In one to three sentences, please explain why the text on types of machine learning advises aiming for "at least 10x-100x more samples than the number of features".

Start of Excerpt to read

Models trained on labeled data where each input sample is paired with a known output (target). The model learns to map inputs to outputs.

  • Examples: Classification (predicting categories), Regression (predicting continuous values)

  • Use cases: Image classification, DQ flagging, retrievals

Unsupervised Learning

Models trained on unlabeled data to discover hidden patterns, structures, or relationships without predefined targets.

  • Examples: Clustering (grouping similar samples), Dimensionality reduction, Anomaly detection

  • Use cases: Anomaly detection, regime classification, DQ flagging

Self-Supervised Learning

A form of unsupervised learning where labels are automatically generated from the data itself, allowing models to learn useful representations without manual annotation.

  • Examples: Contrastive learning, Masked language modeling, Rotation prediction

  • Use cases: Pre-training large models, learning from unlabeled data at scale

Semi-Supervised Learning

Combines a small amount of labeled data with a large amount of unlabeled data to improve model performance.

  • Use cases: When labeling data is expensive, leveraging unlabeled data efficiently.

Reinforcement Learning

Models learn by interacting with an environment, receiving rewards or penalties for actions taken.

  • Examples: Decision-making systems

  • Use cases: Autonomous systems, optimization problems

For the Summer School, we will be focusing on two of these: Supervised Learning and Unsupervised Learning.

Practical Guidelines for Unsupervised Learning

More specifically:

  • Simple models (k-means, basic clustering): 100-300 points per feature

  • Moderate complexity (hierarchical clustering, mixture models): 500-1000 points per feature

  • Complex models (deep autoencoders, advanced manifold learning): 1000+ points per feature

  • Aim for at least 10x-100x more samples than the number of features to avoid the “curse of dimensionality”

This ensures sufficient data density for discovering meaningful patterns without overfitting. For this afternoon’s example, we will only be using a simple model. The below illustration shows the three different scenarios that can occur based on model complexity when fitting your model.

  • Underfitting occurs when the model is not complex enough to capture the observed trends.

  • A robust fit occurs when the model complexity matches the dataset complexity

  • Overfitting occurs when the dataset size is insufficient for the complexity of the model.

End of Excerpt to read
Start of Study material

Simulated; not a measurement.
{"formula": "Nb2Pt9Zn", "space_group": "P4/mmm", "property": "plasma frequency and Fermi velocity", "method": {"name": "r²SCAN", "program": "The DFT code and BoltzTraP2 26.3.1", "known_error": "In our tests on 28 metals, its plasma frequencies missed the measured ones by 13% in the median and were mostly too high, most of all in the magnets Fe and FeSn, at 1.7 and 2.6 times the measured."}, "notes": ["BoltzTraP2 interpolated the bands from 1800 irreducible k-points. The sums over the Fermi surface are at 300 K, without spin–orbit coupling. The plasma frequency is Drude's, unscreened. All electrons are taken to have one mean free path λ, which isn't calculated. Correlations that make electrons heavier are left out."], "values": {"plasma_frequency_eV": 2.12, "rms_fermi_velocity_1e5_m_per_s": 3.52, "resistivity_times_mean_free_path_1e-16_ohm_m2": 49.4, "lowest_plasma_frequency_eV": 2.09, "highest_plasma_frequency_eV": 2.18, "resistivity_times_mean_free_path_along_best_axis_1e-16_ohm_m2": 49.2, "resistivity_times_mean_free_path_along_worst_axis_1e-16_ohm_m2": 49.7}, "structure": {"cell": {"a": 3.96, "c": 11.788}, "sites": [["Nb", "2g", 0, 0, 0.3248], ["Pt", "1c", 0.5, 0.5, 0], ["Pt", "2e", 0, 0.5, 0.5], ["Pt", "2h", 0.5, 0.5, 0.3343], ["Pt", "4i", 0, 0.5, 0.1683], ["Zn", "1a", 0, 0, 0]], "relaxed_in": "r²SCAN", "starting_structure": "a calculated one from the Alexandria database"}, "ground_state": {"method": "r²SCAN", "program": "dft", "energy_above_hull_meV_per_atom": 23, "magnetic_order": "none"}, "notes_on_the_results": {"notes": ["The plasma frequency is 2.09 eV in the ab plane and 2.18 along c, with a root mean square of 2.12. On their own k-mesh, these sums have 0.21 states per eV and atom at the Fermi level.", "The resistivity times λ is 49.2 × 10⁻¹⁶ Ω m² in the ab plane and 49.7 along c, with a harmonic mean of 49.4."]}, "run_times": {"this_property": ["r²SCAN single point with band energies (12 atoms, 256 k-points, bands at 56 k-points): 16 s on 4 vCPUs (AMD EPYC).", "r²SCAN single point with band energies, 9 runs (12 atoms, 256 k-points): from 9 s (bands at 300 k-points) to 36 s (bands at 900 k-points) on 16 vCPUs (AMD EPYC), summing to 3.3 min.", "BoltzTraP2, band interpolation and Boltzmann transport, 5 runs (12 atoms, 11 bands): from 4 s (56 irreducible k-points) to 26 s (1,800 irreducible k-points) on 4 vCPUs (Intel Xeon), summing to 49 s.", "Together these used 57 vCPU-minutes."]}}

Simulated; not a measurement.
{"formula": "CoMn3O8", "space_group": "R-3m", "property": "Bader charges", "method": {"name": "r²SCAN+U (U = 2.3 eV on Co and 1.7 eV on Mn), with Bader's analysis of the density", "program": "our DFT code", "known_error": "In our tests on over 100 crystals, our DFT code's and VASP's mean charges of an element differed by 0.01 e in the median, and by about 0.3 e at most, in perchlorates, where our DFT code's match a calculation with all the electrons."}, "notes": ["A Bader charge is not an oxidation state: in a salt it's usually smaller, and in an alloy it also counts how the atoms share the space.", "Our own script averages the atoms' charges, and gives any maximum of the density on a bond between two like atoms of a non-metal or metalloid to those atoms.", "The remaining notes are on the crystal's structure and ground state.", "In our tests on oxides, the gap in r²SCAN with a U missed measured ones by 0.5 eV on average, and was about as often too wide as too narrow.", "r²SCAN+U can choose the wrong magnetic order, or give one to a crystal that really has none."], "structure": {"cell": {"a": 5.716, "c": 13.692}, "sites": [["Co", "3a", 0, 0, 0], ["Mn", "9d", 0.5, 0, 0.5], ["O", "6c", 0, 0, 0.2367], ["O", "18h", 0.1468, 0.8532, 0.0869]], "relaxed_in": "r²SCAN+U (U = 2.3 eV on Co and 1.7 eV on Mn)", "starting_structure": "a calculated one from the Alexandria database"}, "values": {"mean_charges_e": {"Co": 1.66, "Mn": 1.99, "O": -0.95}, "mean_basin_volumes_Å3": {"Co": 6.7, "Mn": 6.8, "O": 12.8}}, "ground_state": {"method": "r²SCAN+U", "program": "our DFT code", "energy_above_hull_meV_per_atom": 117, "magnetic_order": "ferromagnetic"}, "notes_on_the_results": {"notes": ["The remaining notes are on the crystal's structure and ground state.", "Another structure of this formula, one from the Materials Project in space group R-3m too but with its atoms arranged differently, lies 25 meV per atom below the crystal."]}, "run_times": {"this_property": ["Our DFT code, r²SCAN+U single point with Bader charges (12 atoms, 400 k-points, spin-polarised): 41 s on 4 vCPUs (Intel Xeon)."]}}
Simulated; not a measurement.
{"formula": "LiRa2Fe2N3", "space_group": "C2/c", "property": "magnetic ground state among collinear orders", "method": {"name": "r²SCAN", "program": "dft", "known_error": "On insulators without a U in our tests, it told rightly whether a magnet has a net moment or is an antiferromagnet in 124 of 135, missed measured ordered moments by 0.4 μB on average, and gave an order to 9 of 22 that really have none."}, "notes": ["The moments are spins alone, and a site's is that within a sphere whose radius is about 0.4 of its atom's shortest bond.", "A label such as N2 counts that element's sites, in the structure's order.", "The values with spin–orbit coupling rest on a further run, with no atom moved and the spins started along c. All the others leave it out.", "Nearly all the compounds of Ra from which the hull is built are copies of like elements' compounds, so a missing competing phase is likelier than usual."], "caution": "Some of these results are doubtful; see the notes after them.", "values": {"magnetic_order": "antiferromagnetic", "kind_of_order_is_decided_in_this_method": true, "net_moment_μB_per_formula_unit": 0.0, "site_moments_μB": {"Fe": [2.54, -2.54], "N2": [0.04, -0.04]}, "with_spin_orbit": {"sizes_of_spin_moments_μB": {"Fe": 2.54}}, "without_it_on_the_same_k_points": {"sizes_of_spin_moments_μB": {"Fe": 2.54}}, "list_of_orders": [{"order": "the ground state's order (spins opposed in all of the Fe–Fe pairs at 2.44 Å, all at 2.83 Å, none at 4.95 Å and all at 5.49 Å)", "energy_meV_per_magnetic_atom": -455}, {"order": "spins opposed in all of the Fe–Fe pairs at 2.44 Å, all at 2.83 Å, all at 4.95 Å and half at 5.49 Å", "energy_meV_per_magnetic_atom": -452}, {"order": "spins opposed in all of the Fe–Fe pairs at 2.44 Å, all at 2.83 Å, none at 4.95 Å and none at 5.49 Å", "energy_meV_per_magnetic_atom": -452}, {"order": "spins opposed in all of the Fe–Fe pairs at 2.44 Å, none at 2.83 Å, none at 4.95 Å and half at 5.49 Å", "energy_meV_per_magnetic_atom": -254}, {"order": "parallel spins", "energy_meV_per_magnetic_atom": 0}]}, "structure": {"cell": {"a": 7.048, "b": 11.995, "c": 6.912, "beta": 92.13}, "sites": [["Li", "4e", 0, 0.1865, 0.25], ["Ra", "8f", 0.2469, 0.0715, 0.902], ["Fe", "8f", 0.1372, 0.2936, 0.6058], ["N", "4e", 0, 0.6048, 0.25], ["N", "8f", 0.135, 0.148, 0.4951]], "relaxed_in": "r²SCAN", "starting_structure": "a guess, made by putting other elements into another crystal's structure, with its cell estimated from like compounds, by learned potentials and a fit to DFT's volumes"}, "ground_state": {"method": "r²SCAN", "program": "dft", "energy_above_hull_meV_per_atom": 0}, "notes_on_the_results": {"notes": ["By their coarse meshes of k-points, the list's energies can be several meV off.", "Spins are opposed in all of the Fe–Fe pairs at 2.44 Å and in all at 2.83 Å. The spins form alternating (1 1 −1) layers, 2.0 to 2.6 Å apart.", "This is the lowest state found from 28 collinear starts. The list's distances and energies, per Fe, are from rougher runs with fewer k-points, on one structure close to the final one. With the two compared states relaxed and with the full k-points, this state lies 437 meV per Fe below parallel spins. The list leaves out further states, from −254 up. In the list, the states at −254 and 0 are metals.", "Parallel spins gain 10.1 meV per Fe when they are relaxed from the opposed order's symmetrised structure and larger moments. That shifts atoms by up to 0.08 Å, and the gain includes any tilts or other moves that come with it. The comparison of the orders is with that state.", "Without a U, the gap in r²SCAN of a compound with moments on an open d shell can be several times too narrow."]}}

End of Study material
Start of Study material

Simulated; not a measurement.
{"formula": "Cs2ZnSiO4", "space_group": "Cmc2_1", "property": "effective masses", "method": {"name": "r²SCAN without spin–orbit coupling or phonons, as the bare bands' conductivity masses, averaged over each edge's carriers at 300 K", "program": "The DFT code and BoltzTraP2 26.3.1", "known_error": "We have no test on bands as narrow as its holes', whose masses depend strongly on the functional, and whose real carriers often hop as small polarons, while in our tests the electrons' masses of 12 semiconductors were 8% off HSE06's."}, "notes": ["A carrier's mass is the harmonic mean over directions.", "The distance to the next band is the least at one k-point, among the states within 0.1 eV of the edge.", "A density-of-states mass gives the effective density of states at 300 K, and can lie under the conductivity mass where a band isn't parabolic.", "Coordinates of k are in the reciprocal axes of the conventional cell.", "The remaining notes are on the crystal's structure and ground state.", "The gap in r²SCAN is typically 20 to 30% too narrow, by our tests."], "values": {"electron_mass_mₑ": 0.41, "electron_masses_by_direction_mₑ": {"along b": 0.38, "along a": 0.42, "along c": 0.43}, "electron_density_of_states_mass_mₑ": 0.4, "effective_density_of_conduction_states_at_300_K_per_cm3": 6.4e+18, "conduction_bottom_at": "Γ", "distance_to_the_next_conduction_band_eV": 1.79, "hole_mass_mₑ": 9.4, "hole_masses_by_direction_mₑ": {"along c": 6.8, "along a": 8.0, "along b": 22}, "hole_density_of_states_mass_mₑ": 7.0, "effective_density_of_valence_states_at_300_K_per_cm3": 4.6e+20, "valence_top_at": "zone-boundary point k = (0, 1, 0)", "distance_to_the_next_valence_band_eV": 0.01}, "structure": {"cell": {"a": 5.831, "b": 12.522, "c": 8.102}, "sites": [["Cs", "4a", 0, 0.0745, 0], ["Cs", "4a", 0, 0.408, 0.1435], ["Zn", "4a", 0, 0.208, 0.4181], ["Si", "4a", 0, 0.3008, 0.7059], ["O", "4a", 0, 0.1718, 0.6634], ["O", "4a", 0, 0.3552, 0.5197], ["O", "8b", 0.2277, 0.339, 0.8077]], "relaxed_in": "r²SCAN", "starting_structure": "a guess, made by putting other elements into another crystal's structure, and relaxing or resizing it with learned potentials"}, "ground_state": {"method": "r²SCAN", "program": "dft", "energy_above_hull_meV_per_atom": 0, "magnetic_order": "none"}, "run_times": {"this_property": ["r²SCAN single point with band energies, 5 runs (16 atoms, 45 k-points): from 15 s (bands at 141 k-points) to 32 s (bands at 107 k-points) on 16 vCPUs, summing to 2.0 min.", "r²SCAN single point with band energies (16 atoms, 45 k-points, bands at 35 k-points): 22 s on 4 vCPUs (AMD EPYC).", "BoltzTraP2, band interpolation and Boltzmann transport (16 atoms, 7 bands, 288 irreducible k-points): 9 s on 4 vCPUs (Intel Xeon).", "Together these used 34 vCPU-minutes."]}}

End of Study material
Start of Study material

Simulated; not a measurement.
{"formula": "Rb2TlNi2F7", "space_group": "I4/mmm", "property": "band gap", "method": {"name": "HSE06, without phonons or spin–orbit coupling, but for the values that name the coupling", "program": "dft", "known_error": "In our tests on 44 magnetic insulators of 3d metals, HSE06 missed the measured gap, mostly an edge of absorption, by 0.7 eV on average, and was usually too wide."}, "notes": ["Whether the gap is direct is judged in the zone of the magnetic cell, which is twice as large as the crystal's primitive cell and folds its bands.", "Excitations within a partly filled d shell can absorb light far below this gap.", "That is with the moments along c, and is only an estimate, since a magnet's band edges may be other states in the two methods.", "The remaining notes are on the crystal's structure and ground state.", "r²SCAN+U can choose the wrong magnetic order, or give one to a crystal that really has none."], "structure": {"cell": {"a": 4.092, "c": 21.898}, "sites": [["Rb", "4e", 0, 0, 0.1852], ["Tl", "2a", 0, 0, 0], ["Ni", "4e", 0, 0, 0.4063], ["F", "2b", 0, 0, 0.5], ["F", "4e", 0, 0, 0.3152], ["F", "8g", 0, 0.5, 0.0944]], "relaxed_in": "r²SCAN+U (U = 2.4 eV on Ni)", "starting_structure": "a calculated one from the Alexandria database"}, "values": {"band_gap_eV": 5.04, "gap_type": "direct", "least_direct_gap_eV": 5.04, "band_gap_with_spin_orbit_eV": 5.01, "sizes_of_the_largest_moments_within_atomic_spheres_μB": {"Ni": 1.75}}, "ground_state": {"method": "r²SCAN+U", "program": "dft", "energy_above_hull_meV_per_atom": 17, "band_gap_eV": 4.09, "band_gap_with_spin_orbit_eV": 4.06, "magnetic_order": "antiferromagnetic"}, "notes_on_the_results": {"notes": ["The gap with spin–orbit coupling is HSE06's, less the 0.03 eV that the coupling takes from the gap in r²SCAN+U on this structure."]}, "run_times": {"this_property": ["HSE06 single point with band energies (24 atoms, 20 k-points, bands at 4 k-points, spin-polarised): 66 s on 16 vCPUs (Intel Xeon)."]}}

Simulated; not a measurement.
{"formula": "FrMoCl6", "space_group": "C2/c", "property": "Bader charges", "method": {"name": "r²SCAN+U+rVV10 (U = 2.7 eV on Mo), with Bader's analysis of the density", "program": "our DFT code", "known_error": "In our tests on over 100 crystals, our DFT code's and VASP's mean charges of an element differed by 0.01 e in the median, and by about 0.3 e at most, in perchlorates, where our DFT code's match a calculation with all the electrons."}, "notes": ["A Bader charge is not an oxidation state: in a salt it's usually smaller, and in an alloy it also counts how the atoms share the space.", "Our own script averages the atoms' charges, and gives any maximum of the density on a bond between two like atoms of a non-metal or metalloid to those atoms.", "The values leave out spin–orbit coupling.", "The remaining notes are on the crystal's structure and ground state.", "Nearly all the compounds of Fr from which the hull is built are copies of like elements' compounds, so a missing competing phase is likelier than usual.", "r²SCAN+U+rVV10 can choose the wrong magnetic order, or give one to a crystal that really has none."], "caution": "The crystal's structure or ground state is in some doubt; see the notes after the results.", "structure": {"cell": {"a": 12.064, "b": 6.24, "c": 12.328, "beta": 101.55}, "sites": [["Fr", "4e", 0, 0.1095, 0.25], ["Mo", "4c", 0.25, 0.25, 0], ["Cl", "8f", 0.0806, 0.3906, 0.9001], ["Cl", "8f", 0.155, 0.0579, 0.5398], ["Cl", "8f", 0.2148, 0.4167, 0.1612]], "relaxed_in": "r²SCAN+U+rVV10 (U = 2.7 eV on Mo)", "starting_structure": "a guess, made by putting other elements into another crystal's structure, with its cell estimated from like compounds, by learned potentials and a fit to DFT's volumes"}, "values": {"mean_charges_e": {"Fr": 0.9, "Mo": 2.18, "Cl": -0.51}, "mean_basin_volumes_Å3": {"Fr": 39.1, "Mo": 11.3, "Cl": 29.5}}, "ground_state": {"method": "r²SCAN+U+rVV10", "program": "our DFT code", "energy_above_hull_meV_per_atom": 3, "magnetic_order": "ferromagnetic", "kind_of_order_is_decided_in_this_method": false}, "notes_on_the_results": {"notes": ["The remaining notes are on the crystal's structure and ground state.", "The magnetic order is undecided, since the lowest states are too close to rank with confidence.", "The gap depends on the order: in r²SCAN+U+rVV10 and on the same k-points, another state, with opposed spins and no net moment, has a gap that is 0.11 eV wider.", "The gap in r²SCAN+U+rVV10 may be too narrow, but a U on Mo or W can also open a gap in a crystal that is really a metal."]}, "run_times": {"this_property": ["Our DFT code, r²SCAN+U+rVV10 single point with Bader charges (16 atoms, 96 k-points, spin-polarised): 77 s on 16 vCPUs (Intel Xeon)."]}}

End of Study material

Reply to the task — Having that many more samples than features is meant to avoid the "curse of dimensionality". It ensures that the data is dense enough for meaningful patterns to be discovered without overfitting.